What is the best way to align them? I will be doing this in a couple days so it would be very helpful to know.
1) Put the gas block on the barrel upside down (but with the back towards the back) and determine how the gas port in the gas block interfaces with the gas port on the barrel. On many/most gas blocks, room was left for a conventional handguard cap, so without that cap you will need to leave a gap between the gas block and the shoulder on the barrel to get perfect fore/aft alignment. On some gas blocks (noted above) no room was left and you just push the gas block against the barrel shoulder. Note any gap you need - a feeler gauge measurement would be ideal, but you can probably eyeball it and be fine, the port on the block is usually much larger than the port on the barrel (unless you have a 300BLK barrel, or something funny like a 16" with rifle length gas).

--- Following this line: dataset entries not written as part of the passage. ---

# A fitted model's guesses for possibly hypothetical materials (not first-principles results)

CaBiO(VO4) (space group P-1) was studied in ML-r2SCAN, where its electron effective mass equals 3.6 electron masses. Pr$_{2}$Hf$_{2}$O$_{5}$S$_{2}$ (space group P1) was studied in ML-r2SCAN, where its electron effective mass equals 1.00 electron masses. Within ML-r2SCAN+U, Mn$_{3}$SnO$_{8}$ (space group R$\bar{3}$m) is found to have an electron effective mass of 1.53 electron masses. Within ML-r2SCAN, Rb$_{2}$Pd$_{3}$Se$_{4}$ (space group Fmmm) is found to have an electron effective mass of 0.85 electron masses. Within ML-r2SCAN+U, La$_{2}$CuRuO$_{6}$ (space group P$\bar{1}$) is found to have an electron effective mass of 2.9 electron masses. TiHSeCl (space group P2$_{1}$/c) was studied in ML-r2SCAN+rVV10, where its electron effective mass equals 2.50 electron masses. LiMgPaS4 (space group Imma) was studied in ML-r2SCAN+rVV10, where its electron effective mass equals 7.3 electron masses. Ba$_{4}$MgFe$_{2}$Sb$_{2}$O$_{12}$ (space group Cmmm) was studied in ML-r2SCAN, where its electron effective mass equals 0.44 electron masses.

CoFeTe3 (R3c) was studied in ML-r²SCAN+rVV10, where its spin polarization ratio at the Fermi energy (absolute value) equals 1.9 %.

{"formula": "Al3Au2IrZr3", "sg": "#2", "xc": "ML-DFT-r2SCAN", "compression modulus [GPa]": 151}
{"formula": "Pd3AuGa4", "sg": "R3", "xc": "ML-DFT-r2SCAN", "compression modulus [GPa]": 143}
{"formula": "Mg3Ni4Zr", "sg": "#123", "xc": "ML-DFT-r2SCAN", "compression modulus [GPa]": 104}
{"formula": "CoO24Si2Sr7Ti6", "sg": "#8", "xc": "ML-DFT-r2SCAN", "compression modulus [GPa]": 153}
{"formula": "CO4Ti", "sg": "#19", "xc": "ML-DFT-PBEsol", "compression modulus [GPa]": 56}
{"formula": "F4Na2Pd", "sg": "#123", "xc": "ML-r2SCAN+rVV10", "compression modulus [GPa]": 48}
{"formula": "As2Hf6Ni", "sg": "#111", "xc": "ML-DFT-r2SCAN", "compression modulus [GPa]": 143}
{"formula": "SrCa3CdO5", "sg": "R3m", "xc": "ML-DFT-r2SCAN", "compression modulus [GPa]": 116}
{"formula": "Cu4Nb5Pd", "sg": "#87", "xc": "ML-DFT-r2SCAN", "compression modulus [GPa]": 181}
{"formula": "B12Na2Y7", "sg": "#164", "xc": "ML-DFT-r2SCAN", "compression modulus [GPa]": 73}
{"formula": "Ge7Ni18Si2", "sg": "#160", "xc": "ML-DFT-r2SCAN", "compression modulus [GPa]": 194}
{"formula": "C8FePdTh3Zr3", "sg": "#25", "xc": "ML-DFT-r2SCAN", "compression modulus [GPa]": 180}
{"formula": "AgIn2KTe4", "sg": "#7", "xc": "ML-DFT-r2SCAN", "compression modulus [GPa]": 25}
{"formula": "CuY3Zn2Zr3", "sg": "#38", "xc": "ML-DFT-r2SCAN", "compression modulus [GPa]": 75}
{"formula": "Fe3Ni2Pt2", "sg": "Ibam", "xc": "ML-DFT-r2SCAN", "compression modulus [GPa]": 203}
{"formula": "C7In5PaSc", "sg": "#141", "xc": "ML-DFT-r2SCAN", "compression modulus [GPa]": 116}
Estimates, from a fitted model

Assume the ML-estimated Debye temperature θ_D of Nb5GeGa2 is 372 kelvin.
RT ML-estimated Debye temperature θ_D of CeTa4Cu3O12: 423 kelvin
Under ambient conditions, WAs has an ML-estimated θ_D of 310 K.
Right, the ML-estimated Debye temperature Θ_D of Li2Lu2Sn is 240 K.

According to ML-r²SCAN+rVV10, (Ti0.85Si0.15)O2 glass (remark: a learned potential made the glass) has a Young's modulus E of 110 GPa. At the ML-r²SCAN+rVV10 level, (In0.64Y0.36)2O3 glass (remark: a learned potential made the glass) shows a Young's modulus E of 108 GPa. According to ML-r²SCAN+rVV10, Al-Zn-O glass (cation ratio Al:Zn = 55:45) (remark: a learned potential made the glass) has a Young's modulus E of 117 GPa. According to ML-r²SCAN+rVV10, amorphous Zr94Si6 at 3.156 g/cm³ (remark: a learned potential made the glass) has a Young's modulus E of 125 GPa. According to ML-r²SCAN+rVV10, lutetium-titanium-selenium-sulfur glass (33 at.% Lu, 18 at.% Ti, 28 at.% Se and 21 at.% S) (remark: a learned potential made the glass) has a Young's modulus E of 74 GPa. According to ML-r²SCAN+rVV10, amorphous Te63In12Se25 (remark: a learned potential made the glass) has a Young's modulus E of 21.2 GPa. According to ML-r²SCAN+rVV10, (Al0.73B0.27)2O3 glass (remark: a learned potential made the glass) has a Young's modulus E of 131 GPa. At the ML-r²SCAN+rVV10 level, Si32.8Al4.3B2O32.9N28 glass (remark: a learned potential made the glass) shows a Young's modulus E of 153 GPa. At the ML-r²SCAN level, amorphous Fe39Co36B18Zr7 (remark: a learned potential made the glass; the modulus is about 15% above a fully relaxed glass's) shows a Young's modulus E of 164 GPa. According to ML-r²SCAN, non-crystalline cobalt-zirconium-iron-carbon (57 at.% Co, 23 at.% Zr, 12 at.% Fe and 8 at.% C) (remark: a learned potential made the glass; the modulus is about 15% above a fully relaxed glass's) has a Young's modulus E of 132 GPa. According to ML-r²SCAN+rVV10, gallium-arsenic-tellurium glass (12 at.% Ga, 11 at.% As and 77 at.% Te) (remark: a learned potential made the glass) has a Young's modulus E of 20.6 GPa. At the ML-r²SCAN+rVV10 level, Ge-Ti-Ga-Si-O glass (cation ratio Ge:Ti:Ga:Si = 47:27:16:10) (remark: a learned potential made the glass) shows a Young's modulus E of 64 GPa.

Predictions of a model fitted to DFT for possibly hypothetical materials (not first-principles results)

amorphous Pd58Ge42 oxide was studied in ML-r2SCAN (remark: a learned potential made the glass), where its static k value equals 11.0.
Within ML-r2SCAN, ZrH/AlN(0001) is found to have an interfacial energy per unit area (γ_int) of 1.47 J m-2.
amorphous iron-germanium-silicon (57 at.% Fe, 24 at.% Ge and 19 at.% Si) was studied in ML-r2SCAN (remark: a learned potential made the glass), where its density (d) equals 7.01 g/cm³.
Within ML-r²SCAN+rVV10 with HSE06 band edges, the Pt_Ag defect in Ag2In2SeS3 (C2) (in the growth that favours it most) (remark: further charges may be stable) is found to have a formation energy for E_F in the middle of the band gap of 1.87 eV.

# Properties predicted by machine learning for known or invented materials

## Ti7O8 (space group P-1)
ML-r²SCAN+U results
conduction-band effective mass: 2.19 m₀

## O6OsTh2 (space group No. 173)
ML-DFT-r2SCAN results
conduction-band effective mass: 5.7 m₀

## LaO6Ra2Sb (space group No. 225)
ML-DFT-r2SCAN results
conduction-band effective mass: 0.39 m₀

## C19H16N2OS (space group No. 1)
ML-r²SCAN+rVV10 results
conduction-band effective mass: 6.4 m₀

## Cs2O7SrTa2 (space group No. 139)
ML-DFT-r2SCAN results
conduction-band effective mass: 0.49 m₀

## CdCl2SSn (space group No. 63)
ML-r²SCAN+rVV10 results
conduction-band effective mass: 0.55 m₀

## Si10H9C4Br4 (space group Pc)
ML-r²SCAN+rVV10 results
conduction-band effective mass: 1.58 m₀

## B2Ba2O5 (space group No. 14)
ML-DFT-r2SCAN results
conduction-band effective mass: 0.55 m₀

## Br8Rb2U (space group No. 12)
ML-r²SCAN+rVV10 results
conduction-band effective mass: 17.6 m₀

## AsKNa2O4 (space group No. 31)
ML-DFT-r2SCAN results
conduction-band effective mass: 0.48 m₀

## NdO4Os (space group No. 33)
ML-DFT-r2SCAN results
conduction-band effective mass: 2.31 m₀

## AsBa2Bi2Ca2 (space group No. 2)
ML-r²SCAN+rVV10 results
conduction-band effective mass: 0.52 m₀

## BrClH2Ra2 (space group No. 99)
ML-DFT-r2SCAN results
conduction-band effective mass: 0.49 m₀

## Ag2O4Si (space group No. 70)
ML-DFT-r2SCAN results
conduction-band effective mass: 1.90 m₀

## Cl6LaSc (space group No. 12)
ML-r²SCAN+rVV10 results
conduction-band effective mass: 3.1 m₀

## Hf9MoN18W2 (space group No. 1)
ML-DFT-r2SCAN results
conduction-band effective mass: 1.69 m₀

2) Put the barrel in your upper with the pin in place at the nut area, and confirm that the gas port is pointing perfectly vertical. It should be, and will on any decent barrel.

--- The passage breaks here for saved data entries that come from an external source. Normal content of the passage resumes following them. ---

According to ML-r²SCAN, 4H-SiC(0001) covered by RhPb2 has an interface energy of 1.17 J/m².
According to ML-r²SCAN, Ba2CaPd9 (No. 166) has a bulk modulus of 99 GPa.
According to ML-r²SCAN+rVV10, a single magnesium impurity atom in Bi (No. 12) has a heat of solution from its element of 0.16 eV.
At the ML-r²SCAN level, the (10-10) face of Bi7CdGe8Te20 (No. 156) shows a work function of 4.60 eV.
At the ML-r²SCAN level, InLi2LuS6Sr2 (No. 12) shows a predicted band gap of 2.42 eV.
According to ML-r²SCAN+rVV10, Pnnm NiSb2(101) on Fm-3m ThO2(111) (remark: this method failed a lab check) has a work of separation of 0.50 J/m².
At the ML-r²SCAN+rVV10 level, the (10-12) surface of Ta2Al3Zn (P63/mmc) shows a work function of 4.32 eV.
According to ML-r²SCAN+rVV10, YGaP2 (Amm2) has a predicted band gap of 0.00 eV.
Learned estimates of DFT results for materials that may not exist:

Task: estimate the ML-r2SCAN meta-GGA result for Al4RuMg (Pmma).
Answer: predicted bandgap 0.0 eV

Task: estimate the ML-r2SCAN+rVV10 with HSE06 band edges result for P-6m2 InSe(0001) on P-1 In4Sn3O12(100), fit 2.
Answer: valence band discontinuity ΔEv (positive if higher in InSe) 1.8 eV

Task: estimate the ML-r2SCAN+rVV10 result for KCa4Hg2TlN16 (Pm).
Answer: shear modulus 18 GPa

Q: What does ML-r2SCAN+rVV10 with HSE06 band edges give for Bi(0001) on ZrO2(210) (polar orthorhombic hafnia structure)?
A: The Schottky barrier height for electrons is 2.2 eV.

| compound | symmetry | method | remark | result |
|---|---|---|---|---|
| MnZr4S8 | R-3m | ML-r2SCAN | - | plasma frequency 2.65 eV |
| orthorhombic PdGeAs$_{2}$ | Pbcn, orthorhombic | ML-r2SCAN | without LO-TO splitting | highest zone-center phonon frequency 280 cm⁻¹ |
| Hf$_{0.79}$La$_{0.15}$Al$_{0.06}$O$_{1.9}$ glass | - | ML-r2SCAN+rVV10 | a learned potential made the glass | Young's modulus 134 GPa |
| diamond(111) with a ZrMo$_{2}$ overlayer | - | ML-r2SCAN with HSE06 band edges | this method failed a lab check | electron barrier 4.13 eV |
Approximate values from a learned model for real and hypothetical materials.

Formula  Symmetry  Method  Poisson ratio
Ag8Ge3SiSe4S8  Cm  ML-DFT (r2SCAN)  0.37
GaZnCu2Te4  I-42m  ML-r2SCAN+rVV10  0.35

Estimates, from a fitted model

ML-estimated bulk modulus [GPa]:
LaMn0.2Ga0.8O3: 170
Hg4SnCr2: 62
N4La2O9: 50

3) Install the barrel in your upper per whatever directions.
4) Install the gas tube into the block before assembling it onto the barrel - not required, but will usually make things easier.
5) Install the gas block onto the barrel. Align it perfectly vertical based on eyeball, straight edge use, or fancy tools if you're a machinist. If it's not a sight base, the vertical alignment only needs to be good enough for the gas block port to fully cover the barrel port, and again, the barrel port is usually much smaller than the block port. Align the gas block fore/aft based on whatever gap, or no gap, is needed per step #1. Again, a feeler gauge measurement would be ideal if there is a gap required.
6) Tighten the gas block clamps. On non-serious-use ARs I have not used any locking chemicals and haven't had any problems. For a serious-use assembly I would probably want to use Rockset, since it's highly heat resistant but also removable without destroying anything. Blue or purple Loctite weakens at gas block temperatures, and red Loctite makes disassembly a pain, at best.